Do they dig your wyrd?

    “A man needs a little madness, or else... he never dares cut the rope and be free.”

― Nikos Kazantzakis

    I wanted…

    No…

    I needed to share my writing.  My ideas, worlds, universes.  Whatever.

    I had ‘Dragonson’, ‘Gaslight’ (aka “SuperhorrorMax”), ‘Liberty’s Run’, ‘Knight Shift’, ‘Leaking Banana’, ‘Monster Alley’ and more.  But, no one was going to just call me if they didn't know that these worlds existed.  

    No, I was going to have to do something that I really hated to do.  

Send out my stories to magazines.  

It wasn’t the inevitable rejections that stopped me, because everyone gets those.  

It was that I love to write, to create...and sending out stories is...well, kinda boring.

    To misquote Zorba the Greek, Sometimes you gotta hitch up your pants and go looking for trouble.

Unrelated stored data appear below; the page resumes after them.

compound  symmetry  system  theory  remark  result  expt.
Ag1 Ba2 Pd3 Sb4  P-4m2, no. 115  neutral B interstitial defect, 30-atom supercell  DFT-PBEsol  -  density of states N(E) averaged over approximately EF ± 0.4 eV 0.363 states/eV per atom  -
CdSiP2  I-42d  -  DFT-HSE06  -  theoretical minimum direct energy gap 2.015 eV  smallest direct gap = 2.75 eV (chalcopyrite, 300 K, electroreflectance)
Ga3Al5N4P4  Pm  neutral Ga vacancy (next to 3 N), 32-atom cell  DFT-r2SCAN  -  maximum atomic displacement in the host lattice 0.658 angstrom  -
akimotoite (MgSiO3)  R-3  Re substituting for Si, 1 in 8  DFT-r2SCAN  -  net spin magnetisation per cell 3 μB  -
O2 W1  Fm-3m, no. 225  (110) slab, film 6.9 angstroms in thickness  DFT-HSE06  -  electron work function 4.37 eV  O2 W1 (P21/c): work function = 4.95 eV
Ge9 Si1 Sn6  Cm, no. 8  neutral Sn vacancy (site 6 of 6), 32-atom simulation cell, with respect to the elemental phases  DFT (LDA)  doubtful: it includes the strain energy of another functional's geometry  formation enthalpy 1.99 eV  -
KAuC2  P4/mmm  -  DSH  -  theoretical band gap 3.65 eV  -
Se4 Te1 V1  C2/m, no. 12  freestanding sheet, 3-layer-thick film  HSE06+D3(BJ)  -  highest spin magnetic moment among all atomic sites 1.762 μB  -
Rh1 V1  Cmmm, no. 65  (100) slab, film 17.3 angstroms in thickness  HISS  -  density of states N(E) averaged over approximately EF ± 0.2 eV 0.389 states/eV per atom  -
Co1 Rh1  I4_1/amd, no. 141  (100) slab, film 7.2 angstroms in thickness  DFT-HSE06  doubtful  electron work function 4.36 eV  -
Al1 Ga1 La1  P6_3/mmc, no. 194  substitutional In on the Al site, 1 out of 8  DFT-PBEsol  -  density of states N(E) averaged over approximately EF ± 0.4 eV 0.681 states/eV per atom  -
Ge3 Si2 Sn3  Cm, no. 8  -  GFN1-xTB (tight binding)  -  bulk modulus B0 70 GPa  -
scheelite LuNbO4  I4_1/a, no. 88  -  PBEsol+DMFT  -  maximum dynamically screened moment of a d shell in the paramagnetic state 0.000 μB; max. instantaneous d moment 1.379 μB  -
Al1 Cu2 Hf1  P6_3/mmc, no. 194  substitutional Si on the Al site, 1 out of 8  optB88-vdW  -  density of states N(E) averaged over approximately EF ± 0.4 eV 0.352 states/eV per atom  -
Cu2 Ta1  P6/mmm, no. 191  -  DFT-PBEsol  -  lowest ω_opt(Γ) (< 0 if imaginary) 102.1 cm⁻¹  -
Ca2PtNiN  P4/mmm  -  r2SCAN+rVV10  -  density of states N(E) averaged over approximately EF ± 0.4 eV 0.360 states/eV per atom  -
Ba1 S2 Sr1 Te2 Zr1  Cmcm, no. 63  -  PET-OMat-S+D3(BJ) (machine-learned potential)  -  average volume per atom 29.9 Å³ per atom  -
S5 Se5 Sn4 Ta1  Cm, no. 8  freestanding sheet, layer number N = 1  r2SCAN+rVV10  -  cleaving energy 0.27 J/m^2  -
Sc4TiO4Se4  C2/m  (001) surface, 16.2 Å film  HSEsol  doubtful: it includes the strain energy of another functional's geometry  surface energy per unit area 0.97 J/m^2  -
C1 Nb1 Ta1  P3m1, no. 156  (11-20) slab, film 7.8 angstroms in thickness  optB86b-vdW  doubtful: it includes the strain energy of another functional's geometry  surface energy per unit area 3.57 J/m^2  -
F5 Pd1  C2/c, no. 15  -  PBEsol+DMFT  -  maximum dynamically screened moment of a d shell in the paramagnetic state 0.561 μB; max. instantaneous d moment 1.319 μB  -
Ca2AsH  P4/nmm  (100) surface, 8.7 Å film  r2SCAN+D3(BJ)  -  surface energy per unit area 0.84 J/m^2  -
In2AlP3  Cmc21  -  DFT-r2SCAN  -  formation energy from the elements -0.48 eV per atom  -
Ca1 Cl6 Cs1 Sb1  P312, no. 149  (11-20) slab, film 14.0 angstroms in thickness  HSE12  -  E_vac − E_VBM 7.43 eV  -
Al1 Zn3  I4/mmm, no. 139  -  HSE12s  -  density of states N(E) averaged over approximately EF ± 0.4 eV 0.260 states/eV per atom  -
Nb1 S2 Se2 Sn2 Te2  Cm, no. 8  -  HSE06+D3(BJ)  -  theoretical band gap 0.00 eV  -
Cu1 In1 Sn2  P4/mmm, no. 123  (110) slab, film 11.3 angstroms in thickness  AM05  -  surface energy per unit area 0.48 J/m^2  -
tetragonal perovskite PbTiO3  -  substitutional Te on the Ti site, 1 out of 8  DFT-HSE06  -  theoretical widest DOS gap near the Fermi level EF 3.251 eV; theoretical HOMO-LUMO gap 3.251 eV  -
Ba1 In4 Ir1 Rh2  R-3m, no. 166  -  DFT-PBEsol  -  formation energy from the elements -0.31 eV per atom  -
Zr3RuFe2  P4/mmm  (101) surface, 9.0 Å film  DFT-PBEsol  doubtful  spin polarization near the Fermi level 6.34 %  -
Ni2Mo3O8  P63mc  Nb substituting for Mo, 1 in 6  PBEsol+SOC  doubtful: the cells may differ in a second way, such as a distortion that only some of them made, so their differences needn't come from the stated change  net spin magnetisation per cell 6.955 μB  -
RhNiSi2  P4mm  Cu substituting for Ni, 1 in 8  HSE03  -  density of states N(E) averaged over approximately EF ± 0.4 eV 0.240 states/eV per atom  -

    In and about August of 2015, I started sending out stories.  In September, two magazines published two separate stories, ‘Dark Dossier’ with “Red Rain” and ‘Aphelion’ with a Dragonson story, “Overcooked”.  [I guess that might seem fast to get published, but I had been writing since 1991.  So, I had honed my craft by that time.  And, I sent out only the best.  The lame ducks are still hidden away.  Poor lil ducks.]

    A major part of those first couple years was trying finding magazines that dug what I was writing.

That dug my wyrd.

Then, a few years ago, I started contributing regularly to “World of Myth” because my friend there, Dave Montoya, would write to me about mid-month, and ask if I had anything.  

Did I have anything?

Heck yeah!

I had a ton.  

Eventually, I started sending a story at the beginning of every month.  

Since then, I have been published, with one or two exceptions, in every issue since July of 2018.  

    But the list you see in Writer’s Resume does not include any rejections.

Why?  

Because they don’t matter.  The people there did not dig what I was writing.  And that’s cool.  I don’t dig everything that other people create.  Moby Dick is kinda dull. 

What mattered was to keep going.  To send that same story to another publisher, until I found some magazines that dug what I was writing.

    That was the hard part in starting out.  Where one person might not like the way a story is written, or my style, another person might love it.  

So, look for the people who like your stories as they are.  And if someone doesn’t dig your weird, or even your wyrd, then that’s cool.  Give them a sincere, professional ‘thank you’. and keep looking.  

Or, start your own magazine!  There might be others who are looking for an outlet for the type of writing.